## TASK GOAL
Using the page extract about Dov Bloom, answer these short questions:
(a) What does the former Jordanian police station now form part of?
(b) In what year did Dov Bloom move from Pittsburgh to Israel?
(c) With whom had the Blooms left their three children at the time of the 1988 bus bombing?

## PAGE EXTRACT
He's not out here on the edge of the western world for the convenience. "I like the quiet, moral community," he said today. "I feel we're making a contribution by living in an area that's relatively unsettled."

He's quick to note the empty hillsides, sometimes divided by ancient stone walls into apparent grazing plots. The land on which Jews like him have settled wasn't previously being used, he said, shortly before walking by a former Jordanian police station that is now part of an Israeli training facility for young men preparing for military service.

Twenty years ago, when Israeli Prime Minister Yitzhak Rabin was negotiating with Palestinian leader Yasser Arafat, most of his countrymen "accepted the idea of some sort of Palestinian entity" that might have enveloped border towns like Beit Yatir, he said. "I think that now the majority of the population realizes that, right now, in 2015, is a pipe dream," he added.

Skin grafts and desert sun

Descendent of journalists, including former Pittsburgh Post-Gazette science writer and Jewish Chronicle founder Albert W. Bloom, the young Dov Bloom moved from Pittsburgh to Israel in 1979. He ended up working the fields of Kibbutz Ma'ale Gilboa in the 1980s.

Then in 1988 a Palestinian petrol bombing of a civilian bus left him and his wife, Sandy, badly burned, and five other passengers dead. Luckily, the Blooms had left their three children with her parents, who were visiting Israel at the time.

## EXCERPTED RECORDS
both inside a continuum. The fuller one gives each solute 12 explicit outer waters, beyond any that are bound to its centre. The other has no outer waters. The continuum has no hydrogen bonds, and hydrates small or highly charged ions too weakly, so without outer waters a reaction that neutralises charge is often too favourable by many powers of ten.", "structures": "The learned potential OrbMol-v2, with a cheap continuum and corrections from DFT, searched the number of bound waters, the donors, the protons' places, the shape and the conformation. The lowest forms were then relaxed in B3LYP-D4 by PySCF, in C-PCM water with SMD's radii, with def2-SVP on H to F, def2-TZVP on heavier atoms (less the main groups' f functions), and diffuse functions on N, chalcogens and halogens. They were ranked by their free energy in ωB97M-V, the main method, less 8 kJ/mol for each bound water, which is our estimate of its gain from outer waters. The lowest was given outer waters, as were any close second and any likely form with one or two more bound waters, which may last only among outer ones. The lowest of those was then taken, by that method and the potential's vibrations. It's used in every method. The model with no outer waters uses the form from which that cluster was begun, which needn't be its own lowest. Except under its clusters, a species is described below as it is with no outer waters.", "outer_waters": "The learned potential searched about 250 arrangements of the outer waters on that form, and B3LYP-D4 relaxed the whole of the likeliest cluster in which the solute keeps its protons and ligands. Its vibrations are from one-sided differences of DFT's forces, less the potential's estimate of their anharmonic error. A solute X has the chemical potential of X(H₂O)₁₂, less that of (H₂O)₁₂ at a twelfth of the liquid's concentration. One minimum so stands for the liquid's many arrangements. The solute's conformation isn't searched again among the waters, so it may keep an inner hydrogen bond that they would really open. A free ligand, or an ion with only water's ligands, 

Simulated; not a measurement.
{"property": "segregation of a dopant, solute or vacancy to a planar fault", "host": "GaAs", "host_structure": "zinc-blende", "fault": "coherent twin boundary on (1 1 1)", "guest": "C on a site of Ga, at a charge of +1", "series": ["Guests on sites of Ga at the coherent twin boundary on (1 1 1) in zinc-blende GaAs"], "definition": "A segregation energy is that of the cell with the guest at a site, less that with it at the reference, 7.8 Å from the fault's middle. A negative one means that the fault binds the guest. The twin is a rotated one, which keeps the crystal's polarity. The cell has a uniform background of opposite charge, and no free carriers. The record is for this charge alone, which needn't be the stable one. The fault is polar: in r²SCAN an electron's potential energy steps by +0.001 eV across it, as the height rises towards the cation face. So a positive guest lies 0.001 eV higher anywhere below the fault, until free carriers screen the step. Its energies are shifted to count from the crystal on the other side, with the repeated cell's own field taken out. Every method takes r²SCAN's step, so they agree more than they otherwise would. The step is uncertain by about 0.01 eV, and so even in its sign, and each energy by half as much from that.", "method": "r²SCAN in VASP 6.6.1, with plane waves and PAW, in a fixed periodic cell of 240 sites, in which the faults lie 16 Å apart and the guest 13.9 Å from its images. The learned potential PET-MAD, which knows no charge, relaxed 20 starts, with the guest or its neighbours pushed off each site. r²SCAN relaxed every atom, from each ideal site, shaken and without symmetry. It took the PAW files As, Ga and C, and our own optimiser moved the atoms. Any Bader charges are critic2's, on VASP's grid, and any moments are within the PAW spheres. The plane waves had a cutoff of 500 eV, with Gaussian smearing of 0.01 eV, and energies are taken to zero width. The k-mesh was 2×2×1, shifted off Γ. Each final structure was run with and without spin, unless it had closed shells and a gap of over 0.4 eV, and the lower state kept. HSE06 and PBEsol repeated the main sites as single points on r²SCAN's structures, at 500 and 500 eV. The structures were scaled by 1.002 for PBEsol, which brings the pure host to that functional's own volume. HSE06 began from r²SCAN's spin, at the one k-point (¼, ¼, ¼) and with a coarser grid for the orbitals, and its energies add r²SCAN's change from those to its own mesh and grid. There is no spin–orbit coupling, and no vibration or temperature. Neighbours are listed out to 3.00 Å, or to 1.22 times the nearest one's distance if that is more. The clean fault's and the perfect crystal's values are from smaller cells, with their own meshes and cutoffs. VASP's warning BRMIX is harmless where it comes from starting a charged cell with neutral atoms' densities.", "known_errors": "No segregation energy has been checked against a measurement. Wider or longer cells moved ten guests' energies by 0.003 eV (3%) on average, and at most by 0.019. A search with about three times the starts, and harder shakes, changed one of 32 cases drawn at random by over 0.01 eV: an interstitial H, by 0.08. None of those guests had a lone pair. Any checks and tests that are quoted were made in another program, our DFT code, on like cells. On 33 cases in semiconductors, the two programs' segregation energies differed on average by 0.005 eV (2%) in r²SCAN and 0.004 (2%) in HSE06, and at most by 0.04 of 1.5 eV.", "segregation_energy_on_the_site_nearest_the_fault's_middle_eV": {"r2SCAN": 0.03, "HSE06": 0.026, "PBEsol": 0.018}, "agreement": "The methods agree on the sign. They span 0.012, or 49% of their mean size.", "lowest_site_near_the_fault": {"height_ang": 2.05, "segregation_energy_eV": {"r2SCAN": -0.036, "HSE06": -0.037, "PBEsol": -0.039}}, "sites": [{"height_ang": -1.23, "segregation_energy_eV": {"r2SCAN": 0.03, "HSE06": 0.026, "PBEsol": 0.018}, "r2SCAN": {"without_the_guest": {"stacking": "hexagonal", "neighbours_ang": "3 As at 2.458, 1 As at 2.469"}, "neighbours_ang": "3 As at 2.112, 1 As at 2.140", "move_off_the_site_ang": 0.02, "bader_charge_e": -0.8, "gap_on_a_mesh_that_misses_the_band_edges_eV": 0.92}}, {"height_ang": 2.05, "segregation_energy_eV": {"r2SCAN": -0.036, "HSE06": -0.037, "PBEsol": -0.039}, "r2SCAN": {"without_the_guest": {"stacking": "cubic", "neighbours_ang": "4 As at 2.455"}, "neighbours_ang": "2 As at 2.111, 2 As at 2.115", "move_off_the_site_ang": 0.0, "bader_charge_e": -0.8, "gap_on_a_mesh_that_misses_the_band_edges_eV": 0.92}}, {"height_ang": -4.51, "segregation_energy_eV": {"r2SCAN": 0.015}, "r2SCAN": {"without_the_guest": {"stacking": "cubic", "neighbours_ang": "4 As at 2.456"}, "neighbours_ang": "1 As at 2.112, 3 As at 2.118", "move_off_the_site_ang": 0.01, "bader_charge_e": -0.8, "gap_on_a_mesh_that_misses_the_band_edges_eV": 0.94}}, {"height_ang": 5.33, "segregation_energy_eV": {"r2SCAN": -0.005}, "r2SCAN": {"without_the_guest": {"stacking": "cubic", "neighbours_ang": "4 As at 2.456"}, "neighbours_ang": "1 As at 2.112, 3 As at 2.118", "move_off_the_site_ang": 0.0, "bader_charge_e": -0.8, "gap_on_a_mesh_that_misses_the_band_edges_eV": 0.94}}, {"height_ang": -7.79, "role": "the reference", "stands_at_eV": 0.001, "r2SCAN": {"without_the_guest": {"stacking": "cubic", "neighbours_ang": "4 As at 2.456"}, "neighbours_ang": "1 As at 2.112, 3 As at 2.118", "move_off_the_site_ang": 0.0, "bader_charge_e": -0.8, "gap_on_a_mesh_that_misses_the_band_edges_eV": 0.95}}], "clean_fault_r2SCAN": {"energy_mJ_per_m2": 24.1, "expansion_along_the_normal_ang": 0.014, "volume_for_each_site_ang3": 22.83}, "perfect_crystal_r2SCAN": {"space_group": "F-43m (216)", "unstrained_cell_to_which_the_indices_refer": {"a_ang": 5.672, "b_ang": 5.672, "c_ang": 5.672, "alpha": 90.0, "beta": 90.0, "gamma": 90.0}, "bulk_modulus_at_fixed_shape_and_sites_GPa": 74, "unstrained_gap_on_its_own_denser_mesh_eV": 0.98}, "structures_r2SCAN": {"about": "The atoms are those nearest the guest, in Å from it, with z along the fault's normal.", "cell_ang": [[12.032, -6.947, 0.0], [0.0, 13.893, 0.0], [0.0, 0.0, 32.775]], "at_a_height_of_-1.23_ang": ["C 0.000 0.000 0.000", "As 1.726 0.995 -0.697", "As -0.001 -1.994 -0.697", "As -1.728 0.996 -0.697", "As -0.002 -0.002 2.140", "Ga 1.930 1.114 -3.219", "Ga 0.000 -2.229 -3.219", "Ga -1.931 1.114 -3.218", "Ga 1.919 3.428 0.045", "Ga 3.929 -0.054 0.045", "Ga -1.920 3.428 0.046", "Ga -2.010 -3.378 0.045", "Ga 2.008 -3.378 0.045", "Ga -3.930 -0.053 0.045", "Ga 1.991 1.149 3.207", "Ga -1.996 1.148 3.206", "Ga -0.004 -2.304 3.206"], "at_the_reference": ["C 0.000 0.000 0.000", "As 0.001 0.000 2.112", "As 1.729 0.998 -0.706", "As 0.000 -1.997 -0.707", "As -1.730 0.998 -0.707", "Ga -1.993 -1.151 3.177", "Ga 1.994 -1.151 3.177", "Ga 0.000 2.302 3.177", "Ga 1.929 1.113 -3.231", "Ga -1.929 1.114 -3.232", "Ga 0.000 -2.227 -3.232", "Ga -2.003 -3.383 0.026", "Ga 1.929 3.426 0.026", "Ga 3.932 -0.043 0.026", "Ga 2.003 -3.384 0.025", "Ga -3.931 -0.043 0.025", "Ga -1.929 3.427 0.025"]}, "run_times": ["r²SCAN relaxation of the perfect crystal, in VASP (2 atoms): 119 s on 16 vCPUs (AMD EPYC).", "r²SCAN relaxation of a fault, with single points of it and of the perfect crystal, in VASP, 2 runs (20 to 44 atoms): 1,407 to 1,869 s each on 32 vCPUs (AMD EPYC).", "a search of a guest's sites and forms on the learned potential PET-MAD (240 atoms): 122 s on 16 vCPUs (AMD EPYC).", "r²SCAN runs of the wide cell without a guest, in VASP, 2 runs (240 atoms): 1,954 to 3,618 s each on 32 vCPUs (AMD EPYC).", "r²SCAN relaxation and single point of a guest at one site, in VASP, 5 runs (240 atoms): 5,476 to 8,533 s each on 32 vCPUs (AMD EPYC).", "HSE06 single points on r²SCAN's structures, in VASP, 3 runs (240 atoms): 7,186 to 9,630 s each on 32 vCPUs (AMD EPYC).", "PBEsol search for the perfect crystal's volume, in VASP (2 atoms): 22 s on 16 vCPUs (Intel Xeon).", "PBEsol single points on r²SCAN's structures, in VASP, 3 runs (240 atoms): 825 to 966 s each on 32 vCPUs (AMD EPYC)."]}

---

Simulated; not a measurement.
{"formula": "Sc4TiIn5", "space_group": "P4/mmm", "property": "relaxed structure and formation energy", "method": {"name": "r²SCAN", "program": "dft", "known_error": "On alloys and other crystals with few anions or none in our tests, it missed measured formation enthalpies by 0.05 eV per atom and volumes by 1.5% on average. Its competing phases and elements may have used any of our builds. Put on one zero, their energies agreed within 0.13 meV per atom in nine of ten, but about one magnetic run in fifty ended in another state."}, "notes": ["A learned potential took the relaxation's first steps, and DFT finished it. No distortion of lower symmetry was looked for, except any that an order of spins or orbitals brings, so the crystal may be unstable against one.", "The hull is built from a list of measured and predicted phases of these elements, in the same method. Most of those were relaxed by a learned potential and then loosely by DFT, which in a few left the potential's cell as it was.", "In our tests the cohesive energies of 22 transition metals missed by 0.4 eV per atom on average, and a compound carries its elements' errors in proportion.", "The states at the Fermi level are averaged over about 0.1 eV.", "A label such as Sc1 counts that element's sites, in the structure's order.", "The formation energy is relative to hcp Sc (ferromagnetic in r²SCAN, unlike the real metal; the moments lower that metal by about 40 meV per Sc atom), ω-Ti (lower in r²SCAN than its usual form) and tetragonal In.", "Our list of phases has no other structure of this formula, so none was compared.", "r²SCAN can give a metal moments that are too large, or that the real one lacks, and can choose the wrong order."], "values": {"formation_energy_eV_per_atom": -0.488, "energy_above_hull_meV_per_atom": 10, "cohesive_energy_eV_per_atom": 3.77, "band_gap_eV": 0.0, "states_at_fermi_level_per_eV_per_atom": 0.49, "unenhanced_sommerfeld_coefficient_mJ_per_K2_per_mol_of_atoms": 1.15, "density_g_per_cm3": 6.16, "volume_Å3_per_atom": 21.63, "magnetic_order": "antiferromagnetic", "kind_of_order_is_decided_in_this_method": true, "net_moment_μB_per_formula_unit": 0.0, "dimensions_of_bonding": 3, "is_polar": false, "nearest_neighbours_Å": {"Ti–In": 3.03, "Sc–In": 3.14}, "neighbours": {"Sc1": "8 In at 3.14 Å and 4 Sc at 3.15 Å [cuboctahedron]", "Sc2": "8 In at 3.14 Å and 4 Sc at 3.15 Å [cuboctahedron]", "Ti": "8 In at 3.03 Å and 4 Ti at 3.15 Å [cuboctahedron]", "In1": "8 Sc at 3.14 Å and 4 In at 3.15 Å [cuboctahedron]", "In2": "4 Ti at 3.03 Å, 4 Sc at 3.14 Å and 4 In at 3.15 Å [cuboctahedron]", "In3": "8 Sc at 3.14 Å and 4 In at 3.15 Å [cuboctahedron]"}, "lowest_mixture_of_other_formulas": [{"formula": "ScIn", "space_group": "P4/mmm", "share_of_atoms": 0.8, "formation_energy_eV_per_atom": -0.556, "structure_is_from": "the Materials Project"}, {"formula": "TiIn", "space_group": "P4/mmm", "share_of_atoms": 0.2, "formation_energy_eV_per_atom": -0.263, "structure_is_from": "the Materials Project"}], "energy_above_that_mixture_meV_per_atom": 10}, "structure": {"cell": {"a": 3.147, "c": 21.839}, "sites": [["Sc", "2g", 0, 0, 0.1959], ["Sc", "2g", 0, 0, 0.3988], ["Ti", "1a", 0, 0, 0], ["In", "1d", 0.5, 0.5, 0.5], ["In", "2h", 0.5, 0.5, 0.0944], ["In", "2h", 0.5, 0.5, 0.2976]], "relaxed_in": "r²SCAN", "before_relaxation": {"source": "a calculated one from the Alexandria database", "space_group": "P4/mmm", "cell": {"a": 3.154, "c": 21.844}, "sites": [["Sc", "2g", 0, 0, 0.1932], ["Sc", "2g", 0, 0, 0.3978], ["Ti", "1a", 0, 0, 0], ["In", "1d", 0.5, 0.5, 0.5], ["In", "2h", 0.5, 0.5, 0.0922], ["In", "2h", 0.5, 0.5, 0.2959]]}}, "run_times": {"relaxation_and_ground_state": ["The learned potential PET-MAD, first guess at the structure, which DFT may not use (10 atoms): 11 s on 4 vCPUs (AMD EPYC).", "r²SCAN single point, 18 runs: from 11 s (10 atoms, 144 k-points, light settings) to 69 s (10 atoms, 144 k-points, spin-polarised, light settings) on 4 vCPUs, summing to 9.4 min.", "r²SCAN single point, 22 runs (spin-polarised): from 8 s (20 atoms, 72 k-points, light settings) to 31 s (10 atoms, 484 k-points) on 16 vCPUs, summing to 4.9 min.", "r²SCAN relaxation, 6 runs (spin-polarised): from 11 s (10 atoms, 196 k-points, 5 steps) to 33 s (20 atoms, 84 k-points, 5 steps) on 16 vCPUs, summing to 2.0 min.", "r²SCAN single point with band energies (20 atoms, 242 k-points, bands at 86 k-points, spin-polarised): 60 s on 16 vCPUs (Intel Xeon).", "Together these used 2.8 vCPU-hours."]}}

## TASK ANSWER
(a) It is now part of an Israeli training facility for young men preparing for military service.
(b) He moved in 1979.
(c) They had left them with Sandy's parents, who were visiting Israel at the time.